Kintsugi van Sanne Vaassen
KUNST
a tiny piece, a work of art
Kintsugi van Sanne Vaassen

Maastricht University has a  work of art, a gem, from Sanne Vaassen, which is part of an art concept that is purchased by Bonnefanten museum

Marjolein van der Loo (independent curator) explains:

The pottery fragments in the work Kintsugi are collected during walks in Maastricht. Many of these pieces are manufactured by Maastricht potteries as Regout, Sphinx, Bosch and Mosa that started the industrialization and contributed to the growth of the city around 1835. Sanne associates these trouvailles to Japanese Kintsugi artwork in which damaged earthenware is honorably restored with lacquer and gold. This is related to the Japanese wabi-sabi philosophy in which the beauty of imperfection is appreciated.Sanne uses the fragments with their own local and personal history in order to perform new repairs. Floors, walls, corners and all kinds of constructions could lack a segment that can be repaired by a piece of pottery.

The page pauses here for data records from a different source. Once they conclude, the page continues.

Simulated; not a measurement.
{"formula": "Ta4Ir5Zn", "space_group": "P4/mmm", "property": "plasma frequency and Fermi velocity", "method": {"name": "r²SCAN", "program": "The DFT code and BoltzTraP2 26.3.1", "known_error": "In our tests on 28 metals, its plasma frequencies missed the measured ones by 13% in the median and were mostly too high, most of all in the magnets Fe and FeSn, at 1.7 and 2.6 times the measured."}, "notes": ["BoltzTraP2 interpolated the bands from 364 irreducible k-points. The sums over the Fermi surface are at 300 K, without spin–orbit coupling. The plasma frequency is Drude's, unscreened. All electrons are taken to have one mean free path λ, which isn't calculated. Correlations that make electrons heavier are left out."], "structure": {"cell": {"a": 2.894, "c": 18.404}, "sites": [["Ta", "2g", 0, 0, 0.1034], ["Ta", "2g", 0, 0, 0.3113], ["Ir", "1c", 0.5, 0.5, 0], ["Ir", "2h", 0.5, 0.5, 0.2071], ["Ir", "2h", 0.5, 0.5, 0.4088], ["Zn", "1b", 0, 0, 0.5]], "relaxed_in": "r²SCAN", "starting_structure": "a calculated one from the Alexandria database"}, "values": {"plasma_frequency_eV": 6.48, "rms_fermi_velocity_1e5_m_per_s": 5.81, "resistivity_times_mean_free_path_1e-16_ohm_m2": 7.52, "lowest_plasma_frequency_eV": 5.35, "highest_plasma_frequency_eV": 6.98, "resistivity_times_mean_free_path_along_best_axis_1e-16_ohm_m2": 6.3, "resistivity_times_mean_free_path_along_worst_axis_1e-16_ohm_m2": 12.3}, "ground_state": {"method": "r²SCAN", "program": "dft", "energy_above_hull_meV_per_atom": 54, "magnetic_order": "none"}, "notes_on_the_results": {"notes": ["The plasma frequency is 6.98 eV in the ab plane and 5.35 along c, with a root mean square of 6.48. On their own k-mesh, these sums have 0.73 states per eV and atom at the Fermi level.", "The resistivity times λ is 6.30 × 10⁻¹⁶ Ω m² in the ab plane and 12.3 along c, with a harmonic mean of 7.52."]}, "run_times": {"this_property": ["r²SCAN single point with band energies (10 atoms, 392 k-points, bands at 63 k-points): 20 s on 4 vCPUs (AMD EPYC).", "r²SCAN single point with band energies, 4 runs (10 atoms, 392 k-points): from 9 s (bands at 161 k-points) to 19 s (bands at 320 k-points) on 16 vCPUs (AMD EPYC), summing to 64 s.", "BoltzTraP2, band interpolation and Boltzmann transport, 3 runs (10 atoms): from 16 s (13 bands, 63 irreducible k-points) to 16 s (16 bands, 364 irreducible k-points) on 4 vCPUs (AMD EPYC), summing to 48 s.", "Together these used 22 vCPU-minutes."]}}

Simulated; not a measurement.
{"formula": "SrCuScTe2S", "space_group": "Cmcm", "property": "surface energy and band edges", "of": {"face": "(1 3 0)", "termination": "Cu, with SrS at 0.83 Å beneath it as cut"}, "method": {"name": "r²SCAN on a slab, with HSE06 for the band edges that are marked so", "program": "dft", "known_error": "In our tests on ten faces, ionisation energies were on average 0.4 eV off in HSE06 and 0.8 in r²SCAN, and up to 1.1 and 1.7 too low (MgO), and seven faces' affinities 0.3 and 0.4 eV off on average, and up to 0.9 and 1.2; the surface energy is untested."}, "notes": ["The cut breaks 4.1 Sc–Te (2.92 Å), 4.1 Sr–Te (3.44 Å), 2.1 Cu–S (2.36 Å) and 2.1 Sr–S (3.07 Å) bonds per nm², besides 4.1 Cu–Sc (3.30 Å) contacts, for the two new faces together.", "The slab is bare and stoichiometric. A learned potential (PET-OMat) chose its cut and starting positions, from which r²SCAN relaxed it, with its middle held. A reconstruction may have been missed.", "The values leave out spin–orbit coupling.", "The remaining notes are on the crystal's structure and ground state.", "r²SCAN puts Cu's and Ag's filled d levels too high, so such a compound's gap is typically 0.6 to 1.1 eV too narrow, and can close."], "structure": {"cell": {"a": 4.111, "b": 14.204, "c": 10.253}, "sites": [["Sr", "4c", 0, 0.2769, 0.25], ["Cu", "4c", 0, 0.5184, 0.25], ["Sc", "4a", 0, 0, 0], ["Te", "8f", 0, 0.3602, 0.5586], ["S", "4c", 0, 0.9373, 0.25]], "relaxed_in": "r²SCAN", "starting_structure": "a calculated one from the Open Quantum Materials Database", "slab": {"atoms": 72, "thickness_A": 18.6, "surface_cell": {"a": 9.41, "b": 10.25, "gamma": 90.0}}}, "values": {"surface_energy_J_per_m2": 0.36, "ionisation_energy_eV": 4.28, "electron_affinity_eV": 3.71, "ionisation_energy_hse06_eV": 4.61, "electron_affinity_hse06_eV": 3.55, "gap_at_face_eV": 0.56, "tensile_surface_stress_averaged_over_directions_N_per_m": 0.7, "outer_atoms_move_out_from_slab_middle_A": {"Cu": -0.75}}, "ground_state": {"method": "r²SCAN", "program": "dft", "energy_above_hull_meV_per_atom": 45, "magnetic_order": "none"}, "run_times": {"this_property": ["The learned potential PET-OMat, first guess at the structure, which DFT may not use (12 atoms): 8 s on 4 vCPUs (Intel Xeon).", "The learned potential PET-OMat, screening and relaxations of candidate slabs, 3 runs (at most 128 atoms): from 33 s (1 face) to 5.0 min (13 faces) on 16 vCPUs, summing to 6.9 min.", "r²SCAN relaxation in a fixed cell, 6 runs (cell with vacuum): from 48 s (36 atoms, 12 k-points, 6 steps) to 2.6 min (60 atoms, 12 k-points, 5 steps) on 16 vCPUs (Intel Xeon), summing to 10 min.", "r²SCAN single point, 8 runs (cell with vacuum): from 17 s (48 atoms, 4 k-points) to 2.7 min (72 atoms, 14 k-points) on 16 vCPUs (Intel Xeon), summing to 7.7 min.", "r²SCAN single point, 4 runs: from 27 s (12 atoms, 99 k-points) to 61 s (36 atoms, 4 k-points, cell with vacuum) on 4 vCPUs (Intel Xeon), summing to 2.9 min.", "r²SCAN single point with band energies, 3 runs (cell with vacuum): from 2.0 min (72 atoms, 9 k-points, bands at 12 k-points) to 9.2 min (72 atoms, 14 k-points, bands at 21 k-points) on 16 vCPUs (Intel Xeon), summing to 15 min.", "r²SCAN single point with band energies (12 atoms, 81 k-points, bands at 1 k-point): 15 s on 4 vCPUs (Intel Xeon).", "HSE06 single point with band energies (12 atoms, 81 k-points, bands at 3 k-points): 51 s on 16 vCPUs (Intel Xeon).", "HSE06 single point (12 atoms, 81 k-points): 2.6 min on 16 vCPUs (AMD EPYC).", "HSE06 single point, 3 runs (cell with vacuum): from 2.2 min (36 atoms, 4 k-points) to 5.2 min (48 atoms, 8 k-points) on 16 vCPUs (Intel Xeon), summing to 11 min.", "Together these used 15 vCPU-hours.", "These runs were for 3 cuts of its faces together."]}}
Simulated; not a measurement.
{"formula": "Ba2LaSnSe5", "space_group": "Cmc2_1", "property": "band gap", "method": {"name": "HSE06, without phonons or spin–orbit coupling, but for the values that name the coupling", "program": "dft", "known_error": "In our tests HSE06 closed several narrow gaps, of up to 0.3 eV, and an optical one of 0.75 eV. A zero can also be false where the real crystal has a lower symmetry."}, "notes": ["The calculation keeps the crystal's symmetry, so it could miss a gap that needs orbitals or charges to order, or atoms to pair."], "values": {"band_gap_eV": 0.0, "band_gap_with_spin_orbit_eV": 0.0}, "structure": {"cell": {"a": 4.659, "b": 18.804, "c": 12.882}, "sites": [["Ba", "4a", 0, 0.1142, 0], ["Ba", "4a", 0, 0.1259, 0.3684], ["La", "4a", 0, 0.2117, 0.6665], ["Sn", "4a", 0, 0.4515, 0.2349], ["Se", "4a", 0, 0.0455, 0.6418], ["Se", "4a", 0, 0.2912, 0.0183], ["Se", "4a", 0, 0.317, 0.32], ["Se", "4a", 0, 0.3645, 0.6819], ["Se", "4a", 0, 0.496, 0.9186]], "relaxed_in": "r²SCAN+rVV10", "starting_structure": "a calculated one from the Alexandria database"}, "ground_state": {"method": "r²SCAN+rVV10", "program": "dft", "energy_above_hull_meV_per_atom": 41, "band_gap_eV": 0.0, "band_gap_with_spin_orbit_eV": 0.0, "magnetic_order": "none"}, "notes_on_the_results": {"notes": ["When HSE06 is made self-consistent with spin–orbit coupling, there is still no gap."]}, "run_times": {"this_property": ["HSE06 single point with band energies (18 atoms, 24 k-points, bands at 6 k-points): 62 s on 32 vCPUs (AMD EPYC).", "r²SCAN+SOC single point with band energies (18 atoms, 81 k-points, with a search for the band edges over many further k-points): 3.4 min on 16 vCPUs (AMD EPYC).", "HSE06+SOC single point with band energies (18 atoms, 24 k-points, bands at 2 k-points): 18 min on 8 vCPUs (AMD EPYC).", "r²SCAN single point (18 atoms, 20 k-points): 24 s on 4 vCPUs (AMD EPYC).", "r²SCAN single point (18 atoms, 180 k-points): 33 s on 16 vCPUs (AMD EPYC).", "r²SCAN single point with band energies (18 atoms, 96 k-points, bands at 99 k-points): 55 s on 16 vCPUs (AMD EPYC).", "Together these used 4.3 vCPU-hours."]}}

One of the pottery fragments is placed in the courtyard of the Minderbroedersberg. In this way, this location has become part of the concept Kintsugi that is purchased by the Bonnefanten museum. Each time  the artist places a fragment, a framed picture will be send to the Museum, hence an archive is growing.

About the artist:

The artist Sanne Vaassen (1991) is fascinated by movements. She assesses them in their variety of material, shapes and properties. A movement takes time, is in transition or transforms. Whether it is a water flow, a tree that changes during the seasons, or the changes of moles on her skin. She shows us what has remained invisible, not noticed or unrelated to something known. Special about her work is that, she reinvents a research method depending on the topic in a surprising way. Whether she copies her own birthmarks into a tattoo which is placed on the skin of another person. Or she gathers snails to let them make holes in the Book of The National Anthems of the World, which results in a musical notation for a universal hymn. With this last project, she explores identity and culture by questioning it in an unorthodox way. She works with a sharp perception and a great imagination which is reflected in to the work of art Kintsugi.